__Instructions for the task__. Copy word for word, please, the lines of the entries below running from the one containing "3. TaOsSb in" to the one containing "6. Ni5Fe4Mn(110) in", both ends included.

__Exercise data__.
Simulation summary

[PBEsol+U] triuranium octoxide(100) surface [Cmmm, No. 65], d_slab = 3.5 Å: EA = 4.6 eV
[DFT-PBEsol] ZnSe [P42/mnm], (100) surface, 10.3 Å film: EA = 4.0 eV [experiment: ZnSe (F-43m): electron affinity = 4.09 eV (300 K)]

Computed values

DFT (r2SCAN) run on L12 Ni3Si (remark: not checked against measurements) finished: S_F,open/S_F,total = 58 %, closed electron pocket share of the Fermi surface area = 42 %
DFT (r2SCAN) run on AlTa2C MAX phase (remark: not checked against measurements) finished: S_F,open/S_F,total = 100 %
DFT (r2SCAN) run on D022 TaAl3, D022 structure (remark: not checked against measurements) finished: closed electron pocket share of the Fermi surface area = 45 %, S_h,closed/S_FS (area ratio, closed hole pockets to total Fermi surface) = 54 %
DFT (r2SCAN) run on AuCu3-type Sn3Y [Pm-3m, no. 221] (remark: not checked against measurements) finished: S_F,open/S_F,total = 79 %, S_h,closed/S_FS (area ratio, closed hole pockets to total Fermi surface) = 9 %, closed electron pocket share of the Fermi surface area = 12 %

1. Ca2Ta2O7 in C2/m, (110) surface, 10.9 Å film: HSE12+SOC calculated band gap 6.11 eV
2. Zn2BeS3 in Imm2: MGGAC calculated band gap 3.91 eV
3. TaOsSb in F-43m, (110) surface, 6.5 Å film: HSE06 calculated band gap 0.00 eV
4. Zn4IrY5 in P4/mmm: HSE06 calculated band gap 0.00 eV
5. CaAl4 in I4/mmm: HISS calculated band gap 0.00 eV
6. Ni5Fe4Mn(110) in P4/m, film thickness 11.7 Å: HSE06 calculated band gap 0.00 eV
7. NiRuTi2Sb2(110) in I-42d, film thickness 10.6 Å: r2SCAN+rVV10 calculated band gap 0.21 eV
8. Cu4PbCa3As4F4 in I4mm: HSE06 calculated band gap 0.00 eV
DFT results

## Pb2WO5 (P4mm)
vdW-DF-cx results
formation energy per atom: -1.7 eV atom⁻¹

## magnesium metaphosphate (C2/c)
HSE06 hybrid DFT results
computed energy band gap: 7.8 eV

## KZn2Sb2 (I4/mmm)
r2SCAN+rVV10 results
net magnetization: 0.0 μB per atom

## BNi2Zn (P21/m)
r2SCAN meta-GGA results
net magnetization: 0.0 μB per atom

## BaNaSb (P-62m)
an optimally tuned hybrid (PBE-based, with a spin-orbit correction) results
computed Eg^dir − Eg (optimally tuned hybrid): 0.00 eV

## iron tellurate (P42/mnm)
r2SCAN meta-GGA results
crystallographic density Dx: 5.75 g/cc
decomposition energy (negative if stable): -74 meV atom⁻¹
atomisation energy per atom: 4.61 eV atom⁻¹

## Co2O6RbTe (R3)
r2SCAN+rVV10 results
V/N: 15 Å³/atom

## BaRu2O7 (C2)
r2SCAN meta-GGA results
crystallographic density Dx: 5.57 g/cc
atomisation energy per atom: 4.84 eV atom⁻¹

## rubidium monoxide (I41/amd)
r2SCAN+rVV10 results
V/N: 34 Å³/atom
lab value: Rb2O (Fm-3m): volume = 25.52 Å³/atom (diffraction)

## MnRh2 (Pnma)
r2SCAN meta-GGA results
crystallographic density Dx: 10.53 g/cc
atomisation energy per atom: 4.98 eV atom⁻¹
density of states at the Fermi energy: 0.982 per eV per atom

## Cd2PoTe (I-42d)
r2SCAN+rVV10 results
V/N: 36 Å³/atom

## Br8CrOs (P2)
r2SCAN+rVV10 results
formation energy per atom: -0.5 eV atom⁻¹

## CaN4P2 (I-4)
r2SCAN meta-GGA results
formation energy per atom: -1.0 eV atom⁻¹

## Mn2NiZn (Fm-3m)
r2SCAN meta-GGA results
formation energy per atom: -0.2 eV atom⁻¹

## B2ReV (Amm2)
r2SCAN meta-GGA results
bulk modulus B: 340 GPa

## AsCaNi (P63/mmc)
r2SCAN meta-GGA results
V/N: 19 Å³/atom

## AgSe2Y (I41/amd)
HSEsol results
computed direct band gap: 2.87 eV
crystallographic density Dx: 6.24 g/cc
decomposition energy (negative if stable): 51 meV atom⁻¹
lab value: AgSe2Y (orthorhombic, AgErSe2 type, P212121): density = 5.79 g/cm³ (X-ray density)

## WBeB (Pnma)
r2SCAN meta-GGA results
net magnetization: 0.0 μB per atom

## Sr2BeTeO6 (Fm-3m)
r2SCAN meta-GGA results
crystallographic density Dx: 5.99 g/cc
decomposition energy (negative if stable): 151 meV atom⁻¹
atomisation energy per atom: 4.98 eV atom⁻¹

## Cs3Sc2Br9 (P-3m1)
HSE06 hybrid DFT results
computed energy band gap: 4.1 eV

## LiMnP (Pnma)
HSE06 hybrid DFT results
V/N: 16 Å³/atom

## CsCuO2 (Cmcm)
HSE06 hybrid DFT results
computed direct band gap: 3.28 eV

## GdTaRu2 (Fm-3m)
r2SCAN meta-GGA results
shear modulus μ: 65 GPa
E-modulus: 175 GPa

## Ag2Br6Sn (R-3)
r2SCAN+rVV10 results
formation energy per atom: -0.6 eV atom⁻¹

__Response below__.
3. TaOsSb in F-43m, (110) surface, 6.5 Å film: HSE06 calculated band gap 0.00 eV
4. Zn4IrY5 in P4/mmm: HSE06 calculated band gap 0.00 eV
5. CaAl4 in I4/mmm: HISS calculated band gap 0.00 eV
6. Ni5Fe4Mn(110) in P4/m, film thickness 11.7 Å: HSE06 calculated band gap 0.00 eV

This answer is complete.